▶ **Instructions**
1 - Use the text on Chinese public parks to answer these questions briefly.
(a) What demarcates the zones in the parks?
(b) What arches high over the narrowest part of an artificial lake?
(c) From what does the park provide distance and respite?
2 - Decide whether each statement below agrees with the text on Chinese public parks, answering yes or no and quoting the words that decide it.
(a) People usually have to pay to enter the parks.
(b) Benches and pavilions are characteristic of the tertiary zones.
(c) The park is desolate on weekdays.
3 - List every activity for which, according to the text on Chinese public parks, the benches and pavilions create "smaller, private spaces".

▶ **Reading passage**

In fact, the design of the Chinese public parks lend themselves to these activities, with clusters of trees demarcating zones. Hardscaped (concrete and stone mosaic) pathways and plazas provide the surface. Surrounding tall foliage create walls or transition zones between open spaces. The parks themselves are usually free to the public and have multiple entry gates. The park space itself is quite large, like all infrastructure in China.

Tertiary zones are characterized by benches and pavilions nestled in the foliage, creating smaller, private spaces for drinking tea, casual conversation, and the occasional smooching. Often times, the park features one or more artificial lakes with a bridge arching high over its narrowest part, offering a view and opportunities to take selfies with friends.
A Social Hub for Passive & Active Participation
The park is never desolate, even on the weekdays. It is a social locus, providing both distance and respite from the bustle and chaos of city life while ensuring some level of safety and society amidst the presence of others also usually in a state of enjoyment.

▶ **Given records**
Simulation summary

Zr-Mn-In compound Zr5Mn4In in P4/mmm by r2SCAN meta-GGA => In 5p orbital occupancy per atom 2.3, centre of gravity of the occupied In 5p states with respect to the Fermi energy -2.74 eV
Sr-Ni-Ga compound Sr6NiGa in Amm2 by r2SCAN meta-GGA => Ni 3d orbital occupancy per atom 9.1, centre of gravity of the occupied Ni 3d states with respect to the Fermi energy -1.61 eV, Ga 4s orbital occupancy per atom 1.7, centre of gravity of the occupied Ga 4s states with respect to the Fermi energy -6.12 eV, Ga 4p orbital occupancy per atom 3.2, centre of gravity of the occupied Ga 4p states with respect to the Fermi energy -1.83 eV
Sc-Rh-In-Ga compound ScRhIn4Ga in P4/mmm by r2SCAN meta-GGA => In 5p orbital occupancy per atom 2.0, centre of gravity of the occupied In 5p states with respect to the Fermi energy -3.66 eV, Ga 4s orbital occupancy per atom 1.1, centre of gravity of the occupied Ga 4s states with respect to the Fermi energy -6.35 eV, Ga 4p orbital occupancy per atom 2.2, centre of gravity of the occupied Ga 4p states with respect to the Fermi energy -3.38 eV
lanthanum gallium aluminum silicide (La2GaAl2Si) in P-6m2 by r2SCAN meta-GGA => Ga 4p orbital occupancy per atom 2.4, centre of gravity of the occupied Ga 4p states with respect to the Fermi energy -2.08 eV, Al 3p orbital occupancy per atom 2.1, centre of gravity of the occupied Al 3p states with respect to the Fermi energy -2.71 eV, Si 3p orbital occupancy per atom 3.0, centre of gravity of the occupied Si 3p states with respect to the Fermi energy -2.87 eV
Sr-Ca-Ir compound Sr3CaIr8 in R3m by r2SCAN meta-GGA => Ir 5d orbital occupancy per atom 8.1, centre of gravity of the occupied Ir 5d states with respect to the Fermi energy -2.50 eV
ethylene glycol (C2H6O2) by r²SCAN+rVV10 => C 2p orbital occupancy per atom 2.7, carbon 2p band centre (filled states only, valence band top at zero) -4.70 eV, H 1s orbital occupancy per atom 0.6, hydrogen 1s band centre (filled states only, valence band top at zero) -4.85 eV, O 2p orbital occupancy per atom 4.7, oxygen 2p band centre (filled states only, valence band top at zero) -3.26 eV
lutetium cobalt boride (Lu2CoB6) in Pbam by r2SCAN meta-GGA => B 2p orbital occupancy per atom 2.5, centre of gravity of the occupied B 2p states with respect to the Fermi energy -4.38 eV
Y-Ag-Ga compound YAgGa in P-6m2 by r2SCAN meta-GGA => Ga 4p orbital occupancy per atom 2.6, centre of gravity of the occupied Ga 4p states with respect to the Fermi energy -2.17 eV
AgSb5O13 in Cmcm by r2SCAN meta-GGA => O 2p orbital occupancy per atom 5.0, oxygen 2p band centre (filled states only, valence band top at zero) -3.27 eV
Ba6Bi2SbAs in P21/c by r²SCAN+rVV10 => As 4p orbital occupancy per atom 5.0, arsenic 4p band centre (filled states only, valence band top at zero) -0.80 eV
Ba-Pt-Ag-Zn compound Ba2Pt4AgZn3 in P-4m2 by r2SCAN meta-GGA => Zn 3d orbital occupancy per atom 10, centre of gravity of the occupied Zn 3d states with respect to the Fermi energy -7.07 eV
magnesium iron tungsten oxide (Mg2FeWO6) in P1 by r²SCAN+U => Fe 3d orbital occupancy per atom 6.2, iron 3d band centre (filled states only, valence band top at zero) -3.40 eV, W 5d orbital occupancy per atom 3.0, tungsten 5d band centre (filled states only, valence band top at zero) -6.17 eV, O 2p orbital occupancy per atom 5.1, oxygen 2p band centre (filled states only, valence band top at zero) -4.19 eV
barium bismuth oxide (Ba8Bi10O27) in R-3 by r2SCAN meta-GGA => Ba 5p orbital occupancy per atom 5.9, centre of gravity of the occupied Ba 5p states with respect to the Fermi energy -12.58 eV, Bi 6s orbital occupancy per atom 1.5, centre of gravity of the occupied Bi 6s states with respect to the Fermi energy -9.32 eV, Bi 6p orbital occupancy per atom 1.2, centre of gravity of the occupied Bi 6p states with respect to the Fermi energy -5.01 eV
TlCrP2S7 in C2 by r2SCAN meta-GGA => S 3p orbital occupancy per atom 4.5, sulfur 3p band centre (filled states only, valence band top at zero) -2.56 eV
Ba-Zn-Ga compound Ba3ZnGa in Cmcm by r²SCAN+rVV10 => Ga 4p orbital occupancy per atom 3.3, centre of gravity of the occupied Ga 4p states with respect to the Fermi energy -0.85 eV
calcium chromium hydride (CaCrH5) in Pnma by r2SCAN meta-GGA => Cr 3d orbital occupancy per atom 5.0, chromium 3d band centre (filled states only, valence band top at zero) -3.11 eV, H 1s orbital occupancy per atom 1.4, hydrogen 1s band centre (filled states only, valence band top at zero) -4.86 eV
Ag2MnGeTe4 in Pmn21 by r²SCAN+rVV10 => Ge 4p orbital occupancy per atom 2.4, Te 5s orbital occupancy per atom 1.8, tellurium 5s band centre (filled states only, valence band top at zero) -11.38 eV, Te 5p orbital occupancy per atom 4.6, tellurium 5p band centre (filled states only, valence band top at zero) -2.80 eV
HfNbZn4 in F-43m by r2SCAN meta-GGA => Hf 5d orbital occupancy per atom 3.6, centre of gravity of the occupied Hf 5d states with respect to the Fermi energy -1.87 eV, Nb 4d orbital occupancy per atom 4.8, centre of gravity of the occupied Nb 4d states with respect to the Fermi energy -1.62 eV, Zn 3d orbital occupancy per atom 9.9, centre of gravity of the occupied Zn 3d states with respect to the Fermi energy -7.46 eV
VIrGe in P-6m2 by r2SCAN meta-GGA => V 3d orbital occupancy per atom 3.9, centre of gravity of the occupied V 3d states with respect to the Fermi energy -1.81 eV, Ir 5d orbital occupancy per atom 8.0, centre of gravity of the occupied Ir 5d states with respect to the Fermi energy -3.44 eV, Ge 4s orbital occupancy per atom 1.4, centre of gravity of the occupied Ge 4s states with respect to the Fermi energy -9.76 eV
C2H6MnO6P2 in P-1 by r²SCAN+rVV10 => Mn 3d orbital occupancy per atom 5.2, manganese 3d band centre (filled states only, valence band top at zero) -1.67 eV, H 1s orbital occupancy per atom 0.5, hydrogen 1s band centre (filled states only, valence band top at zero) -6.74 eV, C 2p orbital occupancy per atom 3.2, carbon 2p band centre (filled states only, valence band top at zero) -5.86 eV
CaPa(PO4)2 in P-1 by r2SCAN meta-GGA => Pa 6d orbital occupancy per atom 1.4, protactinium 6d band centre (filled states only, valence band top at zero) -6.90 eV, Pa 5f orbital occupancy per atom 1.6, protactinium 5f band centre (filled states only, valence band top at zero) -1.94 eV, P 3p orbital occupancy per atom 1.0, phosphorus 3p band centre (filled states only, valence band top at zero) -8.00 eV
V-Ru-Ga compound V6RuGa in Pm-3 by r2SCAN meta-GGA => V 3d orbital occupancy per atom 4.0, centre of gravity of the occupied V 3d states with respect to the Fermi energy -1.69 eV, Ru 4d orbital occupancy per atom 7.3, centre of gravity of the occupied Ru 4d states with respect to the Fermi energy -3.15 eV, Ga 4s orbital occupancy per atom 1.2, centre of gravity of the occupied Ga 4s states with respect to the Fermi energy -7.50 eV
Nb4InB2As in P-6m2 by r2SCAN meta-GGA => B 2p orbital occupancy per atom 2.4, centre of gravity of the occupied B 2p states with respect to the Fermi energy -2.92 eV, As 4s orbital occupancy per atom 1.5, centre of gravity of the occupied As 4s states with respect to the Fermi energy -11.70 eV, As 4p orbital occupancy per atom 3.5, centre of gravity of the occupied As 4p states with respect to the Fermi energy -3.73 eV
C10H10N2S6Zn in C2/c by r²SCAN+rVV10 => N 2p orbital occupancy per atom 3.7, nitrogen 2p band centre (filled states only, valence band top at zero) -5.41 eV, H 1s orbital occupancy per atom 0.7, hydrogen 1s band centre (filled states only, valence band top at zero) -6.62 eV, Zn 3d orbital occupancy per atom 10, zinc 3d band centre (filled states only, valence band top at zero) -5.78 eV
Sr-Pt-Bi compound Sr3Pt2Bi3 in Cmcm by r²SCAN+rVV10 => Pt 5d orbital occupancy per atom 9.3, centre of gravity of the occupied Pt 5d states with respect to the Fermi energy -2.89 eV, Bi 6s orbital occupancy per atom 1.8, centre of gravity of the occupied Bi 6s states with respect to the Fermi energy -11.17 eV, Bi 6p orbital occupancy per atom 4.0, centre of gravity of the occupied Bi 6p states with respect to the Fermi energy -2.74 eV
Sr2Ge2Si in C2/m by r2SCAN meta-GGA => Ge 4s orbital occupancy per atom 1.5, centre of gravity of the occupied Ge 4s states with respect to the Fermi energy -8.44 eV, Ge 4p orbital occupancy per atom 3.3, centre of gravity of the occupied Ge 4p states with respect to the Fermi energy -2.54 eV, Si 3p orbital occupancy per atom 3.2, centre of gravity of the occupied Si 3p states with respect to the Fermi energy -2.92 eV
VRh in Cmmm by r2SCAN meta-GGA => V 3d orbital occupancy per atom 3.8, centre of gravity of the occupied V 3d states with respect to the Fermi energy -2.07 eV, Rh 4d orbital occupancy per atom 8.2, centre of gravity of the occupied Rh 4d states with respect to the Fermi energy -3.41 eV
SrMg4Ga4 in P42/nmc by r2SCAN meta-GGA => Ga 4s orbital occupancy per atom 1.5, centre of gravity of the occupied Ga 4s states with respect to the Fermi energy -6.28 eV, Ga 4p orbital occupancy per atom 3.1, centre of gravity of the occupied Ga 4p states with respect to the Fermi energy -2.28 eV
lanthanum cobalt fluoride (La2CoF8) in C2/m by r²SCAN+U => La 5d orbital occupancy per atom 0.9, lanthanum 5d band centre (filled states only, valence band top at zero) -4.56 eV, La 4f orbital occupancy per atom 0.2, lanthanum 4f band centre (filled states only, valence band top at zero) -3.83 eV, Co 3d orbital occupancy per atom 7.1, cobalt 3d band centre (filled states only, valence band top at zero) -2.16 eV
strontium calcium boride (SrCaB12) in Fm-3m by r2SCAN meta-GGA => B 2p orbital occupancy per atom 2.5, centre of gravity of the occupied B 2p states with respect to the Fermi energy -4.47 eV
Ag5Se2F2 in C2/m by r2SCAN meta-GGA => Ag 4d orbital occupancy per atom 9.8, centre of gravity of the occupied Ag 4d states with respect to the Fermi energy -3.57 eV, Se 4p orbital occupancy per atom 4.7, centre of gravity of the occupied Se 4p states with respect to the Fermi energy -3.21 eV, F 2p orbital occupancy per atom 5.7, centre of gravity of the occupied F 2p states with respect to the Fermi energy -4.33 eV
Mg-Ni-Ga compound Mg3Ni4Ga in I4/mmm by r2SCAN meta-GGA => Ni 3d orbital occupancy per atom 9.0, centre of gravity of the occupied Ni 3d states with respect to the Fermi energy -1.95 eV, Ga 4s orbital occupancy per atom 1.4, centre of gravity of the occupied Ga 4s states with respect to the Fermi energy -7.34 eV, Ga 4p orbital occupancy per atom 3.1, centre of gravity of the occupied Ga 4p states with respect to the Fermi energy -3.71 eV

▶ **Solution set**
1 -
(a) Clusters of trees demarcate the zones.
(b) A bridge arches high over the narrowest part.
(c) It provides distance and respite from the bustle and chaos of city life.

2 -
(a) No: "The parks themselves are usually free to the public"
(b) Yes: "Tertiary zones are characterized by benches and pavilions"
(c) No: "The park is never desolate, even on the weekdays."

3 -
- Drinking tea
- Casual conversation
- The occasional smooching